Growing Concerns 580: Mushrooms in lawn, something stripping bark

Late Summer!

Time and tolerance are the best answers when mushrooms mar the lawn

 

Dear Janet,

In the past two years, I have had toadstools popping up all over my yard. I have called landscapers, gardeners and nursery personnel to see what I could do about this problem. I have my lawn sprayed for weeds, bugs, fertilizer, etc. The answers I have received go from 'do nothing' to 'redo your lawn after digging everything up.' I am in a quandary as to what I can do as I have a beautiful lawn except for those darned toadstools.

B.G.

Dear B.G.,

Toadstools are types of mushrooms, and wet years like this one are banner years for mushrooms. That's because wet years are good for fungus growth, and mushrooms are the reproductive bodies that fungi produce when they have energy to spare.

The fungus that's interrupting your greenery is probably one that decomposes wood. It may be growing on dead and injured tree roots. Such fungi are always present in the soil but multiply when they have more fuel and moisture. That's why we see mushrooms after we cut down a tree.

There isn't any practical answer. For instance, digging to remove all woody roots from an area can work but it means excavating a huge area a couple of feet deep. In addition, such digging would destroy live roots, too, killing or injuring any trees in the vicinity.

I guess you figure there must be an easier way, perhaps a chemical solution. Forget it. Even if you could sterilize the soil to kill all the fungus in it, you shouldn't want to. Fungal threads are one of the primary binders of soil particles. They create that crumbly soil where air and water flow freely and roots thrive. Fungi are also critical to decomposition. Without them, dead plant and animal matter would remain intact, and accumulate -- think of the clean up work we'd have to do. Even more important, think of all the nutrients tied up in dead organic matter that would never be returned to living plants.

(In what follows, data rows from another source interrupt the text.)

Computed values

tetragonal Mn₂CoZn (No. 99), +1.5% biaxial strain in the (100) plane, other dimensions held by PBEsol => lowest zone-center optical phonon frequency (negative if imaginary) 155.8 cm⁻¹
monoclinic SrNb₂S₆ (No. 12) by PBEsol => lowest zone-center optical phonon frequency (negative if imaginary) 48.70 cm⁻¹
rhombohedral Sr₂PdSe (No. 166) by PBEsol => enthalpy of formation -1.15 eV per atom
rhombohedral BaTiO3 (R3m), +0.75% uniaxial strain along [11-20] by optB86b-vdW => strain energy Es 0.344 meV/atom, σ (uniaxial, tension positive) 1.088 GPa
tetragonal BaPb₃O₄ (No. 107) by r2SCAN (remark: doubtful: two programs disagree under PBEsol) => lattice parameter c 9.982 angstrom
tetragonal Lu₂PdAg (No. 123), on the lattice of Y2PdAg by PBEsol+DMFT => theoretical bandgap energy 0.00 eV
monoclinic dicobalt boride (No. 12) by PBEsol+DMFT => largest local d moment surviving at long times in the paramagnet 0.517 μB, highest instantaneous on-site magnetic moment of the d electrons 1.507 μB, ratio of the quasiparticle effective mass to the band mass 1.826
monoclinic YScIn₂N₄ (No. 12) by LDA => atomic volume 12.4 Å3/atom
trigonal Cd₂PbS₂Te (No. 156) by r2SCAN => enthalpy of formation -0.58 eV per atom
hexagonal LaTlO₃ (No. 194), on the lattice of LaInO3 by LDA => theoretical bandgap energy 1.26 eV
monoclinic ordered In₀.₂₅Al₀.₇₅N (No. 6), on the lattice of GaAl3N4 by EV93 => theoretical bandgap energy 2.78 eV
rhombohedral TiSnPtS₆ (No. 146), +2.4% biaxial strain in the (0001) plane by SevenNet-0+D3(BJ) (machine-learned potential) (remark: doubtful: it relaxed to a cell whose proportions differ from the given one's by over 8%; without LO-TO splitting) => maximum zone-center phonon frequency (no LO-TO splitting) 321 cm⁻¹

Mushrooms don't harm a lawn, only our sensibilities. Mow them when they appear. When the wood that's fueling their production is gone, the toadstool show will slow and then end.

 

Dear Janet,

In this past week, something has been stripping the bark off my maple and beech trees. These are small to medium trees, eight to ten inches in diameter. We noticed the piles of bark strips, about an inch wide and three or four inches long, beneath the trees. Several areas have been stripped bare, even girdling some areas.

We have a small area of natural woods along our back yard and have already lost ten trees, and now these. Are squirrels doing this? Can we save these trees? How can we prevent this from happening? We have been here for seven years and have never seen this stripping before.

C.W.

Dear C.W.,

No one knows why, we just know squirrels do tear bark from trees. The squirrels may lick the wood they bare, as if they are thirsty or enjoy the taste of sap. But many reliable witnesses have documented long bouts of stripping without any feeding activity. My own opinion is that squirrels just have it too easy. Bored and lacking anything better to do, they peel bark. Perhaps if there were fewer bird feeders so squirrels had to work for a living, we'd see less of this.

It's nearly impossible to keep a squirrel out of a tree, or to protect the trunk and branches of those they do climb. Which is why, when squirrels in botanical gardens and arboreta start stripping bark, they are trapped, relocated or executed.

Short report

Time to clean up summering-out houseplants

You have asked if soap spray is good to use on houseplants before bringing them in from their vacation on the porch, whether it will knock off mites and insects.

It's good to clean your plants regularly, indoors or out. It removes dust so leaves work more efficiently and mites find it less hospitable, it knocks off insects and eggs, and it makes the plant look great. However, a one-time cleaning makes little difference in the long haul, whether it's February and you're cleaning a housebound hoya or late September and you're hosing off a bay tree before it comes in for the winter.

I don't do special pest control on my plants when I bring them indoors. They are in peak condition from fresh air and good light, able to produce their own insecticides and miticides. I just hose them off and bring them in.

For plants with problems, indoors or out, I add a presoak to bath day. I move the plant out of the direct light, cover the soil in its pot with plastic wrap, then spray with a Murphy's Oil Soap solution -- two tablespoons in a half gallon of water. I coat both sides of every leaf and double spray the tight places where leaves join stems. After the plant sits for fifteen minutes, I hose it off with a strong stream of water.

 

Green thumbs up

to the spicy scent of summersweet (Clethra alnifolia), the shrub that brightens shady areas in early August and loves rainy years.

 

Green thumbs down

to blaming anyone or anything for the mildew that ruined your cosmos or phlox. It's been rainy. Mildew happens. Get over it.